What is the meaning of life?
This a question that most of us have asked many times. When we’re disheartened and disillusioned. When we’re young and overwhelmed with life-decisions. When we lost someone who gave us the world.
Many of us have been taught from childhood that God is Love. Pure love. It was God’s creative love that gave life to the birds of the air and the fish of the sea. To fireflies. And cockroaches. And then, our God of Love made us “in God’s own image.” God intended us to be made of Love. It’s up to us, then, with God’s help, to live out that Love.
Jesus said, “The kingdom of God is like this.” A lost lamb and a caring shepherd (Luke 15:3-6). A lost coin and a determined widow (Luke 15:8-9). An injured traveler and a helpful stranger (Luke 10:25-37). All of them are opportunities for Love and Gratitude.
Victor Frankl, a Holocaust survivor, wrote a book about this question, Man’s Search for Meaning. He wrote, “When we look for meaning, we’re considering the question of continuing to live despite persistent world-weariness.” He then turned the question around: Rather than “What can I expect from life?” to “What does life expect from me?”

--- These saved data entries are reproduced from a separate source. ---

DFT results

Crystal, Symmetry, System, Method, Remark, Result, experimental value
MnPt4Cd3, Pmmm, -, GGA-PBEsol, -, lowest optical phonon at the zone centre (negative if imaginary) 62.09 cm⁻¹, -
CuSiF6 (cupric hexafluorosilicate), P-1, -, SevenNet-l3i5 (machine-learned potential), -, lowest optical phonon at the zone centre (negative if imaginary) 109.7 cm⁻¹, -
cubic perovskite CsHgCl3, -, -, DFT-LDA, -, lowest optical phonon at the zone centre (negative if imaginary) 32.62 cm⁻¹, -
Pt2Cu3, I4/mmm, -, HSEsol, -, lowest optical phonon at the zone centre (negative if imaginary) 78.47 cm⁻¹, -
Mg4RhHg2Ag, R-3m, -, SevenNet-0 (machine-learned potential), -, lowest optical phonon at the zone centre (negative if imaginary) 36.24 cm⁻¹, -
La2SbTe, Cmme, -, PET-MAD-S 1.6 (machine-learned potential), -, lowest optical phonon at the zone centre (negative if imaginary) 32.25 cm⁻¹, -
BiInSb2Te6, Imm2, -, PET-OMat-S (machine-learned potential), -, lowest optical phonon at the zone centre (negative if imaginary) 15.58 cm⁻¹, -
Fe7Pd, I4/mmm, -, EAM (force field), -, lowest optical phonon at the zone centre (negative if imaginary) 143.6 cm⁻¹, -
ordered Fe2NiIn0.5Ga0.5, P-4m2, -, MACE-MPA-0 (machine-learned potential), -, lowest optical phonon at the zone centre (negative if imaginary) 83.80 cm⁻¹, -
CsHAs2MoO9, P2_1/c, -, GGA-PBEsol, -, lowest optical phonon at the zone centre (negative if imaginary) 14.45 cm⁻¹; mean electronic relative permittivity 2.988; long-wavelength refractive index (mean over directions) 1.729, -
CaPdGa, P2_1/c, -, MACE-MPA-0 (machine-learned potential), -, lowest optical phonon at the zone centre (negative if imaginary) 46.24 cm⁻¹, -
WRu5Al4, P4/mmm, -, PET-OMat-S (machine-learned potential), -, lowest optical phonon at the zone centre (negative if imaginary) 69.26 cm⁻¹, -
Gd2MoO2, I4/mmm, -, PET-OMat-S (machine-learned potential), -, lowest optical phonon at the zone centre (negative if imaginary) 71.64 cm⁻¹, -
CrFe2Ru, I4/mmm, -, GGA-PBEsol, doubtful, lowest optical phonon at the zone centre (negative if imaginary) 171.9 cm⁻¹, -
Ba2IrRhAs2F2, P-4m2, -, PET-MAD-S 1.6 (machine-learned potential), -, lowest optical phonon at the zone centre (negative if imaginary) 59.58 cm⁻¹, -
Fe2NiSn, P4/mmm, -, HISS, -, lowest optical phonon at the zone centre (negative if imaginary) 124.1 cm⁻¹, -
Ba5YO6, C2/m, -, MACE-MPA-0 (machine-learned potential), -, lowest optical phonon at the zone centre (negative if imaginary) 53.42 cm⁻¹, -
FeCo4Zn2Sn, P4/mmm, -, MACE-MPA-0 (machine-learned potential), -, lowest optical phonon at the zone centre (negative if imaginary) 95.03 cm⁻¹, -
Mo3MnAl2C2, P3m1, -, PET-OMat-S (machine-learned potential), -, lowest optical phonon at the zone centre (negative if imaginary) 74.43 cm⁻¹, -
MgLa3O, Pmmm, -, GGA-PBEsol, -, lowest optical phonon at the zone centre (negative if imaginary) 70.42 cm⁻¹, -
Pd2CuSn, P4/mmm, pressure: 2 GPa, optB88-vdW, -, lowest optical phonon at the zone centre (negative if imaginary) 82.88 cm⁻¹, -
Ge2SnS3, P-3m1, -, PET-MAD-S 1.6 (machine-learned potential), -, lowest optical phonon at the zone centre (negative if imaginary) -120.7 cm⁻¹, -
In3Ga4P3As4, R3m, -, PET-OMat-S (machine-learned potential), -, lowest optical phonon at the zone centre (negative if imaginary) 29.74 cm⁻¹, -
Pd5Sn2, P4/mmm, -, HSE, -, lowest optical phonon at the zone centre (negative if imaginary) 88.61 cm⁻¹, -
H-type lanthanum pyrosilicate, P-1, +0.75% uniaxial strain parallel to [010], GGA-PBEsol, -, lowest optical phonon at the zone centre (negative if imaginary) 46.52 cm⁻¹; mean electronic relative permittivity 3.749; long-wavelength refractive index (mean over directions) 1.936, "unstrained La2Si2O7 (phase not stated): refractive index 1.762 (at 589 nm, greatest principal value)"
MgHfNbAg, P4mm, -, GGA-PBEsol, -, lowest optical phonon at the zone centre (negative if imaginary) 69.83 cm⁻¹; reflectance at 589 nm 61.01 %; refractive index at 589 nm 2.523; extinction coefficient at 589 nm 3.670; refractive index at 193 nm 1.214; extinction coefficient at 193 nm 1.969, -
Li2HgGeTe2S2, C2, -, PET-OMAD-S+D3(BJ) (machine-learned potential), -, lowest optical phonon at the zone centre (negative if imaginary) 35.28 cm⁻¹, -
B4NP2As, Pmm2, -, SevenNet-l3i5+D3(BJ) (machine-learned potential), -, lowest optical phonon at the zone centre (negative if imaginary) -120.1 cm⁻¹, -
WGaCl6, F-43m, -, PET-MAD-S 1.6 (machine-learned potential), -, lowest optical phonon at the zone centre (negative if imaginary) -67.26 cm⁻¹, -
HfNiSi2, Cmcm, -, GGA-PBEsol, -, lowest optical phonon at the zone centre (negative if imaginary) 93.56 cm⁻¹, -
TiSiP, P4/nmm, -, GGA-PBEsol, -, lowest optical phonon at the zone centre (negative if imaginary) 137.2 cm⁻¹, -
Pd6AuIn2, C2/m, -, PET-OMat-S (machine-learned potential), -, lowest optical phonon at the zone centre (negative if imaginary) 46.95 cm⁻¹, -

There’s a story in one of Robert Fulghum’s books. (He also wrote, All I Really Need to Know, I Learned in Kindergarten.) A Greek teenager, in post war World War II, found a smashed piece of the mirror from a motorcycle wreckage of a hated Nazi. He filed the sharp edges down, so that he could keep it in his pocket. He carried that piece of mirror the rest of his life, taking it out in idle moments to reflect the sun and to angle the light into the darkest, most inaccessible places he could find. He knew that he wasn’t the source of the light. “I am a fragment of a mirror whose whole design and shape I do not know, but light. . .is there, and it will only shine in many dark places if I reflect it.”
Perhaps you can find meaning for your life in some of these thoughts.